The Civilization of Illiteracy | Page 6

Mihai Nadin
If we can understand what the end of literacy as we know it
means in practical terms, we will avoid further lamentation and initiate
a course of action from which all can benefit. Moreover, if we can get
an idea of what to expect beyond the safe haven now fading on the
horizon, then we will be able to come up with improved, more effective
models of education. At the same time, we will comprehend what
individuals need in order to successfully ascertain their manifold nature.
Improved human interaction, for which new technologies are

plentifully available, should be the concrete result of this understanding
of the end of the civilization of literacy.
The first irony of any publication on illiteracy is that it is inaccessible
to those who are the very subject of the concern of literacy partisans.
Indeed, the majority of the millions active on the Internet read at most a
3-sentence short paragraph. The attention span of students in high
school and universities is not much shorter than that of their instructors:
one typed page. Legislators, no less than bureaucrats, thrive on
executive summaries. A 30-second TV spot is many times more
influential than a 4-column in- depth article. But those who give life
and dynamics to reality use means other than those whose continued
predominance this book questions.

### What is needed
Use the passage on the end of literacy to answer these questions.
(a) What does the passage say should be the concrete result of understanding the end of the civilization of literacy?
(b) How much do most of the millions active on the Internet read at most?
(c) What is said to be many times more influential than a 4-column in-depth article?

### Recorded data
Calculated properties

[PBE+U] Pb2MnO4 (P-42_1c, no. 114): spin magnetic moment μ_S on the manganese atom = 2.78 μB
[DFT-LDA] Ba2BiInSe5 (Cmc2_1, no. 36): ΔH_f = -1.24 eV atom⁻¹
[vdW-DF-cx] dhcp La (P63/mmc): elastic modulus C33 = 62.2 GPa, elastic modulus C44 = 16.1 GPa, elastic modulus C66 = 17.7 GPa
[vdW-DF2] MnSiO3 clinopyroxene: G (polycrystalline average) = 36.8 GPa, isotropic Young's modulus = 93.5 GPa, ν (polycrystalline) = 0.271, elastic modulus C11 = 93.6 GPa, elastic modulus C12 = 34.1 GPa, elastic modulus C13 = 53.0 GPa
[r²SCAN-L] Na2ZnGe2Se6 (I4/mcm, no. 140): ΔH_f = -0.70 eV atom⁻¹
[r²SCAN0] InSb: characteristic Debye temperature Θ = 218 K; vs observed: Debye temperature 204 K (sphalerite, 300 K)
[PBE0] Tl3PS4 (Pnma, no. 62), on the r2SCAN+rVV10 structure: calculated band gap = 3.29 eV; vs observed: band gap 2.0 eV (from S K emission and absorption edges, error 0.2 eV, X-ray emission and absorption)
[r2SCAN meta-GGA] BiVO2(SeO3)2 (P21/c): E_coh = 4.32 eV atom⁻¹
[vdW-DF2] Na3MoO4Cl (P4/nmm): calculated band gap = 4.02 eV
[B3LYP] LaCuOSe (P4/nmm, no. 129): calculated direct gap E_g^dir = 2.87 eV; vs observed: band gap 2.8 eV (ZrCuSiAs type)
[LAK] NaCl-type YbSe: elastic modulus C33 = 136 GPa, elastic modulus C44 = 32.5 GPa, elastic modulus C66 = 32.5 GPa
[BEEF-vdW] BaMgF4 (Cmc2_1, no. 36): G (polycrystalline average) = 27.6 GPa, isotropic Young's modulus = 70.9 GPa, ν (polycrystalline) = 0.286, elastic modulus C11 = 116 GPa, elastic modulus C12 = 29.9 GPa, elastic modulus C13 = 57.4 GPa; vs observed: shear modulus 33.18 GPa (orthorhombic, 293 K, Hill average of measured single-crystal constants, ultrasonic pulse), Poisson's ratio 0.269 (orthorhombic, 293 K, Hill average of single-crystal constants, ultrasonic pulse)
[vdW-DF-cx] cubic In2O3: bulk modulus B = 157 GPa; vs observed: bulk modulus 178.9 GPa (cubic)
[r²SCAN+rVV10] 1T-SnSe2: lattice constant a = 3.825 Å, cell parameter along the c axis = 6.232 Å; vs observed: a = 3.811 Å (CdI2 type (C6))
[vdW-DF-cx] Pt: cell volume per atom = 15.1 Å³/atom; vs observed: volume 15.09 Å³/atom (diffraction)
[B3LYP] Tl2BiP2S7 (C2/c) (remark: it relaxed far from the starting structure): cell volume per atom = 30.8 Å³/atom; vs observed: volume 25.30 Å³/atom (175 K, diffraction)
[GGA-PBE] CsGdCdSe3 (Cmcm, no. 63): lattice constant a = 4.348 Å, lattice constant b = 16.348 Å, cell parameter along the c axis = 11.286 Å; vs observed: a = 4.278, b = 15.832, c = 11.155 Å (153 K, diffraction, on the paper's own axes)
[BLYP] orthorhombic ZnSb (Pbca): ΔH_f = -0.06 eV atom⁻¹; vs observed: formation enthalpy -3.6 kcal/mol, or -0.0781 eV/atom (298 K)
[GGA-PBE] MoF5 (C2/m, no. 12) (remark: it relaxed far from the starting structure): spin magnetic moment μ_S on the molybdenum atom = 0.44 μB
[HSE06 hybrid DFT] andradite (Ca3Fe2Si3O12): calculated direct gap E_g^dir = 3.99 eV
[r²SCAN+D4] MnGa4 (Im-3m, no. 229) (remark: in its own antiferromagnetic order): net spin moment = 0.00 Bohr magnetons per atom
[HSE06 hybrid DFT] Ba3GeS5 (Pnma, no. 62), on the r2SCAN+rVV10 structure: calculated direct gap E_g^dir = 3.27 eV; vs observed: band gap 3.0 eV (orthorhombic, single crystal)
[revPBE+D3] TiOBr (Pmmn, no. 59): cell volume per atom = 17.3 Å³/atom; vs observed: volume 18.77 Å³/atom (diffraction)
[PBEsol, harmonic, on the crystal relaxed again in that] 3R-CuInO2 (remark: without LO-TO splitting): highest-frequency Γ mode without LO–TO splitting = 655 cm-1; vs observed: highest zone-centre phonon 678 cm⁻¹ (3-layer polytype, powder, Raman)
[vdW-DF2] Mg7Si4O14(OH)2 (C2, no. 5): bulk modulus B = 126 GPa; vs observed: Mg1.75SiH0.5O4 (alloy, hydrous wadsleyite, Imma): bulk modulus 153 GPa (single crystal, isothermal, K' fixed at 4, high-pressure X-ray diffraction)
[HSE06 hybrid DFT] BaY2ZnO5 (Pnma): static dielectric constant = 20.3; vs observed: static permittivity 15.4 (ceramic, at 10 GHz)
[PBE+D3] wolframite-type MnMoO4 (P2/c, no. 13) (remark: D3 may have made this false): static dielectric constant = 27.4; vs observed: MnMoO4 (C2/m): static permittivity 8.5 (ceramic, microwave frequency)
[PBE0] zinc-blende GaAs (F-43m): characteristic Debye temperature Θ = 352 K; vs observed: Debye temperature 360 K (effective value at 300 K)
[revPBE] chalcopyrite ZnGeP2 (I-42d): lattice constant a = 5.539 Å, cell parameter along the c axis = 10.909 Å; vs observed: a = 5.465, c = 10.771 Å (chalcopyrite, 298 K)
[r²SCAN+rVV10] B4C (Cm, no. 8): G (polycrystalline average) = 212 GPa, isotropic Young's modulus = 494 GPa, ν (polycrystalline) = 0.168; vs observed: B4C (R-3m): shear modulus 193 GPa (polycrystal, 295 K, ultrasonic pulse-echo overlap), Poisson's ratio 0.18; B4C (phase not stated): Young's modulus 465 GPa (ceramic, hot-pressed, minor free carbon phase, pulse-echo ultrasound)
[rVV10] MnP-type PdGe (Pnma, no. 62): lattice constant a = 5.925 Å, lattice constant b = 3.612 Å, cell parameter along the c axis = 6.415 Å; vs observed: a = 5.782, b = 3.481, c = 6.259 Å (on the paper's own axes)
[OFR2] cubic Mg2Sn: G (polycrystalline average) = 35.5 GPa, isotropic Young's modulus = 87.4 GPa, ν (polycrystalline) = 0.230, elastic modulus C11 = 94.4 GPa, elastic modulus C12 = 33.6 GPa, elastic modulus C13 = 33.6 GPa; vs observed: shear modulus 34.2 GPa (single crystal, isotropic average of measured single-crystal elastic constants), C11 82.4 GPa (300 K), C12 20.8 GPa (300 K)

### Task response
(a) Improved human interaction, for which new technologies are plentifully available.
(b) A 3-sentence short paragraph.
(c) A 30-second TV spot.